I've been lurking here for some time and would like some feedback on a little incident which had occured recently occured but first some background(this will be a tad long!):
I purchased this car w/7500K miles from an aquaintance for 45K(DRM C500RSR 2000 Coupe Corvette...the complete package-Ls1 382 stroker w/4.10's in the rear(forged/billet everything on bottom with 4340 Lunati Crank, CNC ported heads w/4 angle SS valve job and titanium retainers 202/160(so it had good parts!) w/upgraded suspension, accusump, pumps, coolers etc. The car, other than a severe detonation problem, ran strong and passed Calif smog due to small Lunati cam. I took it to Fontana Calif Speedway with Speedventures shortly after changing all fluids with a brand called "Pure Power" and ran for about 15 minutes until bolt in crank pulley backed out and spewed oil for a short time. Repaired the problem and was told no damage otherwise. Because of my nature I decided to refresh the entire top end with 205 AFR heads ported to 71CC's, Comp Cams 228/232, 595/588 on 114 LSA, LSX 90mm intake with 36lb bosche injectors, 90mm Nick Williams TB modified MAF and KooKs L/T headers/exh system with 3" X pipe(Magnaflow). I won't give detail as to who did the work as yet but the car produced 470RWHP and 440RWTQ...I set this up for more of a road racing/daily driver application so the power band was excellent through 3200-6600 RPM's.

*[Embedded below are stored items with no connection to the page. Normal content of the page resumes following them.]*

BaAg3Mg2 (40-1) surface (space group C2/m); ML-DFT-r2SCAN; specific surface energy: 0.66 J/m^2
LiSr4 (space group I4/mmm); ML-DFT-r2SCAN; bulk resistivity at room temperature: 21.9 μΩ·cm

Approximate values from a learned model (not simulated directly):

[ML-r²SCAN+rVV10] Ca₂Bi₃ (P4/mmm, no. 123): heat of formation = -0.70 eV per atom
crystal	symmetry	theory	predicted band gap [eV]
EuB2F8	C2/m	ML-HSE	4.54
Learned estimates of DFT results (not first-principles results).

Calculations on Fe$_5$P$_3$ [P6$_3$/mcm] with ML-DFT-r2SCAN yield a N(E$_F$) of 0.487 per eV per atom.
Calculations on In$_{16}$Al$_5$Hf$_7$N$_{25}$ [I-4m2] with ML-DFT-r2SCAN yield a N(E$_F$) of 0.101 per eV per atom.
Calculations on FeTcDy [Imma] with ML-DFT-r2SCAN yield a N(E$_F$) of 0.78 per eV per atom.
With ML-DFT-r2SCAN, we obtain for Ru$_3$IrCo$_2$Fe$_4$ [P4/mmm] a N(E$_F$) of 0.672 per eV per atom.
With ML-DFT-r2SCAN, we obtain for Au$_4$Fe$_2$Rh [I4/mmm] a N(E$_F$) of 0.512 per eV per atom.
Calculations on Ti$_2$ThN$_3$ [Immm] with ML-DFT-r2SCAN yield a N(E$_F$) of 0.427 per eV per atom.
Calculations on Ta9Nb3Zn5Fe10 [Pmm2] with ML-DFT-r2SCAN yield a N(E$_F$) of 0.490 per eV per atom.
Calculations on Ru$_3$Sr$_4$O$_{10}$ [P-31m] with ML-DFT-r2SCAN yield a N(E$_F$) of 0.171 per eV per atom.
With ML-DFT-r2SCAN, we obtain for Pt$_3$Y$_8$Se$_4$O [R-3m] a N(E$_F$) of 0.630 per eV per atom.
Calculations on V5B2Sb [I4/mcm] with ML-DFT-r2SCAN yield a N(E$_F$) of 0.364 per eV per atom.
Calculations on CuNi$_{15}$Hf$_4$ [P4/mmm] with ML-DFT-r2SCAN yield a N(E$_F$) of 0.387 per eV per atom.
Calculations on GaPd$_2$La$_2$ [C2/m] with ML-DFT-r2SCAN yield a N(E$_F$) of 0.74 per eV per atom.
With ML-DFT-r2SCAN, we obtain for YZrNi [Pnma] a N(E$_F$) of 0.76 per eV per atom.
With ML-DFT-r2SCAN, we obtain for BaY$_4$Zn$_3$In$_2$P$_2$Rh$_{13}$ [R-3m] a N(E$_F$) of 0.499 per eV per atom.
Calculations on CuNbBa [R-3c] with ML-DFT-r2SCAN yield a N(E$_F$) of 0.77 per eV per atom.
With ML-DFT-r2SCAN, we obtain for LaYGa6 [Cmcm] a N(E$_F$) of 0.335 per eV per atom.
Task: estimate the ML-HSE06 + SOC result for the Zn<sub>x</sub>Cd<sub>1−x</sub>Se (x = 0.4375)–Zn<sub>0.25</sub>Cd<sub>0.3125</sub>Mg<sub>0.4375</sub>S<sub>0.75</sub>Se<sub>0.25</sub> heterointerface, strained to InP (001) (remark: this method failed a lab check).
Answer: CBO (Zn<sub>0.25</sub>Cd<sub>0.3125</sub>Mg<sub>0.4375</sub>S<sub>0.75</sub>Se<sub>0.25</sub> − Zn<sub>0.4375</sub>Cd<sub>0.5625</sub>Se) 0.51 eV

While the car was apart, some odd things were noted: .024 piston over deck clearence on all pistons heights, 11.9:1 CR with 224/565, 114 cam(can you say ping!) Stretched timing chain(not double roller)...does the piston clearence strike anyone odd? It did my engine builder! I'm new to LS1 technology...more old school here! All else appeared fine.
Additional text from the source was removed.